Thai court acquits northeastern gold mine protesters

BANGKOK — A court in Thailand found seven environmental activists not guilty Thursday of violating a law on public gatherings that imposes severe penalties for actions that disrupt public services.

The activists, all women, in November 2016 blocked access to a meeting at a local government office in Loei province in Thailand's northeast to protest a request by a gold mining company to expand operations near their homes. They were charged by prosecutors on behalf of 16 people who said they were unable to attend the scheduled meeting due to the 20-hour protest.

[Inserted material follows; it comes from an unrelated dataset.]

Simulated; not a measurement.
{"formula": "Sr2CoTaO6", "space_group": "Fm-3m", "property": "Seebeck coefficient against doping and temperature", "of": {"carriers": "electrons"}, "method": {"name": "Boltzmann equation at a constant relaxation time, on r²SCAN+U's bands with spin–orbit coupling", "program": "The DFT code and BoltzTraP2 26.3.1", "known_error": "In our only tests with gaps over 1 eV in r²SCAN, on three oxides and TiCoSb, whose gaps reach 2.2 eV, it fell short of all 14 measured coefficients, typically by a third."}, "notes": ["BoltzTraP2 interpolated the bands from 184 k-points that symmetry leaves distinct, and misses further points near the edges by about 1 meV.", "Each mass is that of one parabolic band with as many electrons and the same conductivity or Seebeck coefficient.", "While one sign of carrier conducts, the coefficient depends on how the relaxation time changes with energy, and not on its length. The second set of values has scattering in proportion to the density of states, which in doped crystals missed measurements by more, nearly always falling short, and sometimes had the wrong sign.", "Doping only moves the Fermi level in the static crystal's bands, which is crude at 10²¹ per cm³. Phonon drag and polarons are left out, and whether the crystal can be so doped or so heated isn't calculated.", "The remaining notes are on the crystal's structure and ground state.", "In a compound of low-spin Fe, Co or Ni without moments, the gap in r²SCAN+U can be too wide as well as too narrow."], "caution": "Some of these results are doubtful; see the notes after them.", "values": {"net_doping_per_cm3": [1e+18, 1e+19, 1e+20, 1e+21], "seebeck_coefficient_microvolt_per_K": {"300 K": [-670, -472, -273, -85], "600 K": [-732, -534, -336, -143], "900 K": [-774, -576, -378, -185]}, "seebeck_coefficient_with_scattering_by_density_of_states_microvolt_per_K": {"300 K": [-656, -457, -261, -73], "600 K": [-711, -512, -314, -115], "900 K": [-743, -545, -346, -149]}, "conductivity_over_relaxation_time_1e18_per_ohm_m_s": {"300 K": [0.04, 0.4, 4.0, 36], "600 K": [0.035, 0.35, 3.5, 32], "900 K": [0.031, 0.31, 3.1, 29]}, "fermi_level_above_the_conduction_band_bottom_eV": {"300 K": [-0.15, -0.09, -0.02, 0.08], "600 K": [-0.34, -0.22, -0.09, 0.06], "900 K": [-0.55, -0.37, -0.19, 0.02]}, "conductivity_mass_in_electron_masses": {"300 K": [0.7, 0.7, 0.71, 0.78], "600 K": [0.8, 0.8, 0.8, 0.88], "900 K": [0.91, 0.91, 0.92, 0.99]}, "seebeck_mass_in_electron_masses": {"300 K": [3.9, 3.9, 3.8, 3.0], "600 K": [3.2, 3.2, 3.1, 2.9], "900 K": [2.9, 2.9, 2.9, 2.8]}, "highest_power_factor_over_relaxation_time_1e10_W_per_m_K2_s": {"300 K": 38, "600 K": 68, "900 K": 97}, "doping_at_that_power_factor_per_cm3": {"300 K": 3e+20, "600 K": 7e+20, "900 K": 1e+21}, "seebeck_coefficient_at_that_power_factor_microvolt_per_K": {"300 K": -172, "600 K": -174, "900 K": -185}, "gap_of_these_bands_eV": 2.57}, "structure": {"cell": {"a": 7.773}, "sites": [["Sr", "8c", 0.25, 0.25, 0.25], ["Co", "4a", 0, 0, 0], ["Ta", "4b", 0.5, 0.5, 0.5], ["O", "24e", 0.2464, 0, 0]], "relaxed_in": "r²SCAN+U (U = 2.3 eV on Co)", "starting_structure": "a calculated one from the Open Quantum Materials Database"}, "ground_state": {"method": "r²SCAN+U", "program": "dft", "energy_above_hull_meV_per_atom": 0, "magnetic_order": "none"}, "notes_on_the_results": {"notes": ["The bands have a gap of 2.57 eV, against a gap of 2.60 eV without spin–orbit coupling.", "Within 0.3 eV of their bottom, the conduction bands have minima at Γ (one valley, shared by 2 bands) and at X (3 valleys, 0.30 eV higher). Valleys with a barrier of under 15 meV between them count as one.", "The highest power factor is sought among the dopings of 10¹⁷ to 10²¹ per cm³ that give the coefficient the carriers' own sign, and leave the Fermi level within 0.5 eV of the gap. At 900 K it is still rising at one of those limits."]}, "run_times": {"this_property": ["r²SCAN+U+SOC single point with band energies (10 atoms, 5×5×5 k-mesh, bands at 20 k-points): 12 s on 4 vCPUs (AMD EPYC).", "r²SCAN+U+SOC single point with band energies, 2 runs (10 atoms, 5×5×5 k-mesh): 12 s (bands at 96 k-points) and 13 s (bands at 100 k-points) on 16 vCPUs (AMD EPYC).", "BoltzTraP2, band interpolation and Boltzmann transport (10 atoms, 11 bands, 184 irreducible k-points): 11 s on 4 vCPUs (AMD EPYC).", "BoltzTraP2, band interpolation and search for valleys (10 atoms, 11 bands, 184 irreducible k-points): 4 s on 4 vCPUs (AMD EPYC).", "Together these used 8.5 vCPU-minutes."]}}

The Loei Provincial Court dropped all charges against them, stating they had "innocently expressed their opinions, which is within their basic rights under the system of democracy." They had also been charged with compelling a person, by threat or violence, to act against his will. Had they been convicted they could have faced more than five years in prison.

The court also stated that the defendants lived in the area of the Tungkum Ltd. gold mine and thus their livelihoods were directly affected by the mining operations, which they said contaminated public water sources with dust, heavy metals, rat poison and high levels of manganese.

Villagers had been protesting since 2006 against the mine's alleged pollution and had blocked the company's trucks from the road leading to the mine's entrance at least three times since 2013. On one of those occasions in 2014 they were attacked and beaten at night by about 200 armed men. Two military men were convicted and jailed for orchestrating the assault.

Tungkum has brought at least 19 criminal and civil complaints against 33 Loei residents since 2007.

The company's license to operate in forest areas expired about five years ago, curtailing most of its operation.

Pornthip Hongchai, one of the acquitted defendants, said she was "satisfied and happy" with the court's ruling. She was worried, however, that a new mining law might allow operations to resume, and that nothing had been done to deal with the residual pollution.

"There is still contamination within our six villages surrounding the mine. No officials or any department have come to seriously fix or address the problem yet. Villagers know that the water is contaminated and we have to be careful and look after ourselves. We still have to buy water to drink and cook with. We've been buying water since 2009 when there was a public health announcement."

In December 2016, Prime Minister Prayuth Chan-ocha issued an executive order halting all gold mining in Thailand.

However, the order also mandated creation of a committee to manage and oversee the country's mineral resources, with power to allow gold mining to resume at a later date.